People assume they know most everything there is to know about teaching teenagers how to drive just because they possess a driver’s license. I find it interesting that when the teenage death statistics are put forth (6200+ each year), they omit the 38,000+ death statistics that are caused by adult drivers…..the same adult drivers that are charged with training our youth to drive.
So to put this in perspective, the group with the most traffic fatalities (adults) are training the group with the least traffic fatalities (teenagers). I know the percentages are higher per teen driver but the fact remains, most of the accidents are caused by adults.
The truth of the matter is that most parents are not effective driver trainers for their teenagers, they’ve never been taught how to teach the skill of driving. Most States have a requirement that a teen spend 6 hours with a driving instructor and then a minimum of 50 hours with a parent, a parent with their own bad driving habits, and a parent without the necessary knowledge to create a safe teen driver. I’ve actually had parents tell me that they’re too afraid to get in the car with their own teen……they just want their teen to pass the driving test so they can finish learning to drive on their own.
In your presentation, you mentioned something similar. “The Volvo shudders at the sound of her key chain” indicates that the parents know their daughter isn’t a fully competent driver but they still allow their daughter to go out on the road with the rest of us. If the parents knew how to effectively teach their daughter to drive, the Volvo wouldn’t shudder. Sounds like the parents were the ones shuddering. The fact that the parents have a driver’s license doesn’t solve the problem.
I do agree that the blood and guts don’t help teach teens anything. Imagine learning how to fly an airplane and most of the movies in ground school were of airplane crashes. Wouldn’t work for me. I also agree that groups like IMPACT get the teens to open their mind but sad stories don’t teach them to be better drivers (advanced driving concepts do).
You also stated that parents should learn State driving laws and drive lots of hours, I agree. However, I don’t agree with the skid schools (increases dopamine and serotonin levels) because it gives them almost a tacit invitation to practice what they learned (on a closed-course track) out on the public streets. Additionally, the skid schools spend their time teaching what to do to get out of a dangerous driving situation instead of teaching the teen driver not to get into the dangerous situation in the first place (pro-active vs reactive).

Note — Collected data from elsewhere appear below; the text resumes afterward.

Relaxed structures from a DFT study of Si2Cl6 adsorbed on hydroxylated rutile SnO2(110), with 4.7 terminal OH and 4.7 bridging OH per nm²

They can include metastable forms and reference structures, such as a clean host or a free molecule. Learned potentials proposed many of the starting structures, and made any amorphous part.

A slab (Cl6H24O108Si2Sn48), relaxed in r2SCAN+rVV10 with the first 90 atoms held:
188
Lattice="11.7086 0 0 4.0184 10.9974 0 0 0 36" pbc="T T F"
H 0.828 0.143 5.003
H 3.453 1.976 5.006
H 6.062 3.806 5
H 8.692 5.643 5.003
H 11.317 7.475 5.007
H 13.927 9.304 5.001
O 2.922 1.295 5.444
O 5.537 3.125 5.444
O 8.164 4.962 5.444
O 10.786 6.794 5.445
O 13.402 8.622 5.445
O 4.319 10.459 5.444
H 6.565 1.755 5.693
H 9.187 3.588 5.692
H 11.807 5.422 5.694
H 2.718 7.256 5.695
H 5.341 9.089 5.694
H 7.963 10.921 5.693
O 7.095 1.01 6.107
O 9.716 2.843 6.107
O 12.337 4.676 6.109
O 3.249 6.51 6.108
O 5.871 8.343 6.108
O 8.492 10.176 6.108
O 9.669 0.12 7.24
O 12.29 1.953 7.241
O 3.202 3.786 7.242
O 5.824 5.619 7.24
O 8.445 7.452 7.241
O 11.066 9.284 7.242
Sn 2.659 1.777 7.392
Sn 5.279 3.61 7.392
Sn 7.901 5.443 7.391
Sn 10.522 7.275 7.392
Sn 13.143 9.109 7.392
Sn 4.056 10.942 7.392
Sn 8.5 1.793 7.465
Sn 11.122 3.626 7.466
Sn 2.034 5.459 7.466
Sn 4.655 7.292 7.465
Sn 7.277 9.125 7.465
Sn 9.898 10.958 7.466
O 4.719 1.633 7.638
O 7.339 3.466 7.635
O 9.961 5.299 7.638
O 12.582 7.132 7.638
O 3.494 8.965 7.635
O 6.116 10.798 7.637
O 7.262 0.776 8.745
O 9.883 2.609 8.745
O 12.504 4.442 8.746
O 3.417 6.274 8.745
O 6.038 8.107 8.745
O 8.659 9.94 8.746
O 11.658 0.071 9.449
O 2.571 1.904 9.449
O 5.192 3.738 9.449
O 7.813 5.571 9.449
O 10.434 7.403 9.45
O 13.056 9.236 9.45
Sn 1.314 0.911 10.747
O 5.114 1.058 10.712
Sn 3.936 2.744 10.747
O 7.735 2.891 10.712
Sn 6.556 4.577 10.747
O 10.356 4.724 10.713
Sn 9.178 6.41 10.747
O 12.977 6.557 10.713
Sn 11.799 8.243 10.747
O 3.89 8.39 10.713
Sn 14.42 10.076 10.748
O 6.511 10.223 10.714
Sn 7.173 0.904 10.802
Sn 9.794 2.737 10.802
Sn 12.415 4.57 10.802
Sn 3.328 6.403 10.802
Sn 5.949 8.236 10.802
Sn 8.57 10.069 10.803
O 9.226 0.759 10.857
O 11.847 2.592 10.857
O 2.76 4.425 10.857
O 5.381 6.258 10.858
O 8.002 8.091 10.858
O 10.623 9.924 10.857
O 2.657 1.782 12.054
O 5.278 3.615 12.054
O 7.899 5.448 12.054
O 10.52 7.28 12.055
O 13.141 9.114 12.055
O 4.054 10.947 12.054
O 7.123 0.975 12.848
O 9.744 2.808 12.848
O 12.366 4.641 12.847
O 3.278 6.475 12.848
O 5.897 8.306 12.847
O 8.522 10.141 12.847
O 9.642 0.164 14.043
O 12.262 1.997 14.045
O 3.178 3.83 14.046
O 5.797 5.662 14.044
O 8.417 7.495 14.045
O 11.04 9.33 14.046
Sn 11.694 0.019 14.1
Sn 2.608 1.852 14.098
Sn 5.23 3.685 14.102
Sn 7.85 5.517 14.101
Sn 10.471 7.351 14.099
Sn 7.241 9.176 14.149
Sn 13.093 9.184 14.101
Sn 5.848 0.014 14.156
O 4.668 1.698 14.188
Sn 8.466 1.844 14.153
O 7.289 3.53 14.192
Sn 11.087 3.679 14.155
O 9.909 5.364 14.188
Sn 13.709 5.511 14.153
O 12.531 7.197 14.19
Sn 4.621 7.343 14.155
O 3.443 9.029 14.189
O 6.063 10.862 14.189
O 12.456 4.515 15.448
O 8.607 10.012 15.443
O 7.212 0.857 15.459
O 9.827 2.682 15.452
O 3.367 6.348 15.452
O 5.988 8.181 15.451
O 11.603 0.145 16.157
O 2.523 1.976 16.153
O 5.15 3.808 16.16
O 7.761 5.636 16.159
O 10.383 7.477 16.153
O 13.006 9.314 16.157
O 10.307 4.787 17.239
O 5.061 1.118 17.253
O 7.688 2.947 17.313
O 12.929 6.619 17.26
O 3.84 8.45 17.265
O 6.461 10.281 17.259
Sn 1.284 0.958 17.431
Sn 3.903 2.791 17.433
Sn 6.525 4.625 17.448
Sn 9.148 6.456 17.431
Sn 11.768 8.289 17.433
Sn 14.388 10.124 17.44
Sn 7.123 0.97 17.523
Sn 9.752 2.809 17.506
Sn 12.366 4.642 17.505
Sn 3.279 6.473 17.51
Sn 5.899 8.305 17.51
Sn 8.52 10.136 17.492
O 11.828 2.631 17.645
O 10.595 9.958 17.642
O 9.201 0.803 17.681
O 2.734 4.465 17.658
O 5.356 6.297 17.665
O 7.977 8.13 17.658
O 2.686 1.742 18.792
O 5.299 3.578 18.8
O 7.936 5.413 18.799
O 10.552 7.239 18.791
O 13.173 9.07 18.79
O 4.091 10.907 18.794
H 3.218 0.996 19.201
H 5.812 2.835 19.23
H 8.474 4.673 19.211
H 11.087 6.49 19.2
H 13.701 8.327 19.21
H 4.622 10.159 19.206
O 9.574 3.36 19.443
O 12.089 5.121 19.45
O 8.273 10.636 19.437
O 6.764 1.353 19.483
O 3.019 6.957 19.458
O 5.639 8.79 19.457
H 6.085 0.714 19.762
H 11.515 4.456 19.859
H 2.5 6.275 19.907
H 5.106 8.112 19.898
H 7.792 9.947 19.917
H 9.189 2.667 19.997
Cl 9.624 0.531 21.299
Cl 10.913 9.6 21.395
Cl 7.407 3.661 21.885
Cl 4.7 1.726 22.014
Si 7.931 0.074 22.341
Si 6.594 1.986 22.716
Cl 12.533 10.356 24.157
Cl 6.481 2.287 24.727

A slab (Cl6H24O108Si2Sn48), relaxed in r2SCAN+rVV10 with the first 90 atoms held:
188
Lattice="11.7086 0 0 4.0184 10.9974 0 0 0 36" pbc="T T F"
H 0.828 0.143 5.003
H 3.453 1.976 5.006
H 6.062 3.806 5
H 8.692 5.643 5.003
H 11.317 7.475 5.007
H 13.927 9.304 5.001
O 2.922 1.295 5.444
O 5.537 3.125 5.444
O 8.164 4.962 5.444
O 10.786 6.794 5.445
O 13.402 8.622 5.445
O 4.319 10.459 5.444
H 6.565 1.755 5.693
H 9.187 3.588 5.692
H 11.807 5.422 5.694
H 2.718 7.256 5.695
H 5.341 9.089 5.694
H 7.963 10.921 5.693
O 7.095 1.01 6.107
O 9.716 2.843 6.107
O 12.337 4.676 6.109
O 3.249 6.51 6.108
O 5.871 8.343 6.108
O 8.492 10.176 6.108
O 9.669 0.12 7.24
O 12.29 1.953 7.241
O 3.202 3.786 7.242
O 5.824 5.619 7.24
O 8.445 7.452 7.241
O 11.066 9.284 7.242
Sn 2.659 1.777 7.392
Sn 5.279 3.61 7.392
Sn 7.901 5.443 7.391
Sn 10.522 7.275 7.392
Sn 13.143 9.109 7.392
Sn 4.056 10.942 7.392
Sn 8.5 1.793 7.465
Sn 11.122 3.626 7.466
Sn 2.034 5.459 7.466
Sn 4.655 7.292 7.465
Sn 7.277 9.125 7.465
Sn 9.898 10.958 7.466
O 4.719 1.633 7.638
O 7.339 3.466 7.635
O 9.961 5.299 7.638
O 12.582 7.132 7.638
O 3.494 8.965 7.635
O 6.116 10.798 7.637
O 7.262 0.776 8.745
O 9.883 2.609 8.745
O 12.504 4.442 8.746
O 3.417 6.274 8.745
O 6.038 8.107 8.745
O 8.659 9.94 8.746
O 11.658 0.071 9.449
O 2.571 1.904 9.449
O 5.192 3.738 9.449
O 7.813 5.571 9.449
O 10.434 7.403 9.45
O 13.056 9.236 9.45
Sn 1.314 0.911 10.747
O 5.114 1.058 10.712
Sn 3.936 2.744 10.747
O 7.735 2.891 10.712
Sn 6.556 4.577 10.747
O 10.356 4.724 10.713
Sn 9.178 6.41 10.747
O 12.977 6.557 10.713
Sn 11.799 8.243 10.747
O 3.89 8.39 10.713
Sn 14.42 10.076 10.748
O 6.511 10.223 10.714
Sn 7.173 0.904 10.802
Sn 9.794 2.737 10.802
Sn 12.415 4.57 10.802
Sn 3.328 6.403 10.802
Sn 5.949 8.236 10.802
Sn 8.57 10.069 10.803
O 9.226 0.759 10.857
O 11.847 2.592 10.857
O 2.76 4.425 10.857
O 5.381 6.258 10.858
O 8.002 8.091 10.858
O 10.623 9.924 10.857
O 2.657 1.782 12.054
O 5.278 3.615 12.054
O 7.899 5.448 12.054
O 10.52 7.28 12.055
O 13.141 9.114 12.055
O 4.054 10.947 12.054
O 7.128 0.975 12.844
O 12.366 4.632 12.848
O 3.283 6.471 12.847
O 5.897 8.3 12.846
O 8.522 10.137 12.843
O 9.753 2.806 12.852
O 9.642 0.164 14.043
O 11.04 9.331 14.045
Sn 5.851 0.013 14.14
Sn 11.695 0.016 14.101
Sn 2.61 1.85 14.102
Sn 8.472 1.845 14.147
O 12.263 1.994 14.064
Sn 5.233 3.681 14.108
O 3.183 3.825 14.058
Sn 7.851 5.513 14.103
Sn 13.71 5.508 14.15
O 5.799 5.66 14.055
Sn 10.473 7.348 14.097
O 8.416 7.493 14.054
Sn 7.238 9.173 14.141
Sn 13.096 9.181 14.101
O 4.671 1.694 14.185
O 7.29 3.526 14.188
Sn 11.084 3.676 14.173
O 9.908 5.361 14.179
O 12.532 7.197 14.184
Sn 4.622 7.342 14.163
O 3.445 9.028 14.181
O 6.063 10.861 14.186
O 12.46 4.513 15.444
O 3.37 6.341 15.447
O 8.595 10.036 15.43
O 7.202 0.876 15.45
O 9.801 2.682 15.474
O 5.988 8.199 15.454
O 10.387 7.472 16.143
O 11.606 0.132 16.159
O 2.556 1.941 16.164
O 5.181 3.77 16.175
O 7.773 5.597 16.164
O 13.011 9.321 16.153
O 10.311 4.779 17.201
O 12.94 6.615 17.239
O 3.841 8.444 17.245
O 5.088 1.118 17.346
O 6.486 10.289 17.311
Sn 1.282 0.952 17.433
Sn 3.906 2.794 17.45
Sn 9.16 6.445 17.424
Sn 11.782 8.273 17.426
Sn 14.395 10.111 17.449
Sn 7.136 0.937 17.499
Sn 9.76 2.809 17.543
O 7.665 2.907 17.463
Sn 6.527 4.628 17.474
Sn 12.365 4.641 17.502
Sn 3.285 6.465 17.508
Sn 5.898 8.305 17.52
Sn 8.528 10.11 17.464
O 11.838 2.623 17.605
O 2.726 4.46 17.622
O 5.364 6.308 17.623
O 7.982 8.123 17.639
O 10.604 9.944 17.554
O 9.187 0.793 17.718
O 2.654 1.781 18.8
O 5.207 3.711 18.784
O 7.933 5.446 18.795
O 10.558 7.235 18.772
O 13.174 9.069 18.78
O 4.095 10.901 18.792
H 11.095 6.494 19.2
H 13.69 8.336 19.229
H 4.622 10.151 19.215
H 3.131 1.117 19.342
H 8.438 4.743 19.286
O 9.734 3.433 19.444
O 12.088 5.129 19.435
O 3.038 6.958 19.448
O 5.604 8.78 19.454
O 8.457 10.58 19.451
H 5.734 0.245 19.577
O 6.623 0.816 19.593
H 5.622 3.376 19.626
H 11.475 4.479 19.822
H 2.551 6.275 19.929
H 5.065 8.103 19.888
H 9.39 2.804 20.096
H 8.332 9.833 20.051
Cl 7.052 3.226 21.079
Si 7.143 0.769 21.204
Cl 11.062 9.622 21.351
Cl 9.183 0.914 21.471
Cl 3.898 2.145 21.838
Si 5.471 1.219 22.806
Cl 8.677 10.538 23.64
Cl 6.143 2.382 24.329

A slab (Cl6H24O108Si2Sn48), relaxed in r2SCAN+rVV10 with the first 90 atoms held:
188
Lattice="11.7086 0 0 4.0184 10.9974 0 0 0 36" pbc="T T F"
H 0.828 0.143 5.003
H 3.453 1.976 5.006
H 6.062 3.806 5
H 8.692 5.643 5.003
H 11.317 7.475 5.007
H 13.927 9.304 5.001
O 2.922 1.295 5.444
O 5.537 3.125 5.444
O 8.164 4.962 5.444
O 10.786 6.794 5.445
O 13.402 8.622 5.445
O 4.319 10.459 5.444
H 6.565 1.755 5.693
H 9.187 3.588 5.692
H 11.807 5.422 5.694
H 2.718 7.256 5.695
H 5.341 9.089 5.694
H 7.963 10.921 5.693
O 7.095 1.01 6.107
O 9.716 2.843 6.107
O 12.337 4.676 6.109
O 3.249 6.51 6.108
O 5.871 8.343 6.108
O 8.492 10.176 6.108
O 9.669 0.12 7.24
O 12.29 1.953 7.241
O 3.202 3.786 7.242
O 5.824 5.619 7.24
O 8.445 7.452 7.241
O 11.066 9.284 7.242
Sn 2.659 1.777 7.392
Sn 5.279 3.61 7.392
Sn 7.901 5.443 7.391
Sn 10.522 7.275 7.392
Sn 13.143 9.109 7.392
Sn 4.056 10.942 7.392
Sn 8.5 1.793 7.465
Sn 11.122 3.626 7.466
Sn 2.034 5.459 7.466
Sn 4.655 7.292 7.465
Sn 7.277 9.125 7.465
Sn 9.898 10.958 7.466
O 4.719 1.633 7.638
O 7.339 3.466 7.635
O 9.961 5.299 7.638
O 12.582 7.132 7.638
O 3.494 8.965 7.635
O 6.116 10.798 7.637
O 7.262 0.776 8.745
O 9.883 2.609 8.745
O 12.504 4.442 8.746
O 3.417 6.274 8.745
O 6.038 8.107 8.745
O 8.659 9.94 8.746
O 11.658 0.071 9.449
O 2.571 1.904 9.449
O 5.192 3.738 9.449
O 7.813 5.571 9.449
O 10.434 7.403 9.45
O 13.056 9.236 9.45
Sn 1.314 0.911 10.747
O 5.114 1.058 10.712
Sn 3.936 2.744 10.747
O 7.735 2.891 10.712
Sn 6.556 4.577 10.747
O 10.356 4.724 10.713
Sn 9.178 6.41 10.747
O 12.977 6.557 10.713
Sn 11.799 8.243 10.747
O 3.89 8.39 10.713
Sn 14.42 10.076 10.748
O 6.511 10.223 10.714
Sn 7.173 0.904 10.802
Sn 9.794 2.737 10.802
Sn 12.415 4.57 10.802
Sn 3.328 6.403 10.802
Sn 5.949 8.236 10.802
Sn 8.57 10.069 10.803
O 9.226 0.759 10.857
O 11.847 2.592 10.857
O 2.76 4.425 10.857
O 5.381 6.258 10.858
O 8.002 8.091 10.858
O 10.623 9.924 10.857
O 2.657 1.782 12.054
O 5.278 3.615 12.054
O 7.899 5.448 12.054
O 10.52 7.28 12.055
O 13.141 9.114 12.055
O 4.054 10.947 12.054
O 7.122 0.977 12.847
O 9.744 2.81 12.847
O 12.366 4.643 12.848
O 3.278 6.476 12.848
O 5.899 8.308 12.848
O 8.52 10.141 12.848
O 9.642 0.165 14.043
O 12.263 1.999 14.044
O 3.176 3.832 14.043
O 5.796 5.663 14.044
O 8.418 7.497 14.045
O 11.04 9.33 14.043
Sn 11.695 0.02 14.1
Sn 2.608 1.854 14.1
Sn 5.228 3.686 14.101
Sn 7.849 5.519 14.098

I also disagree with the use of simulators as they’ve been proven to promote tunnel vision, (exceptions are the 180 degree wrap-around simulators).
The simple solution? Make the driving exam 60 to 90 minutes long and make it a real difficult test to pass. I was talking with my colleague today about this e-mail I was going to write to you. He mentioned if the behind-the-wheel driving exam was as difficult to pass as the grueling test to become a fireman, the competency of teen drivers would skyrocket. We likened the current behind-the-wheel driving exam to that of a fireman having to put out a small campfire with a garden hose as his fireman’s exam.
A grueling drive test should include multiple freeway on-ramps & off-ramps, all right-of-way situations, every kind of intersection, perpendicular, diagonal, and parallel parking, curvy mountain roads, lane changes in multiple situations…….make it an extremely difficult test.
An extremely long and difficult test would force parents to learn more about how to train their teenager and it would force the driving instructors to become experts instead of training by osmosis.
Instead, we currently have namby-pamby testing requirements which feeds our current dysfunctional driving death dilemma. This driving death dilemma has gone on for way too long and I want to do something to correct it. I recently read that in 1930, almost 40,000 people were killed in auto accidents. Eighty years of over 40,000 driving deaths each year? I call that insanity.
I’m just finishing up my book and as soon as it’s done, I’ll send you a copy. I believe it has many of the answers you may be looking for.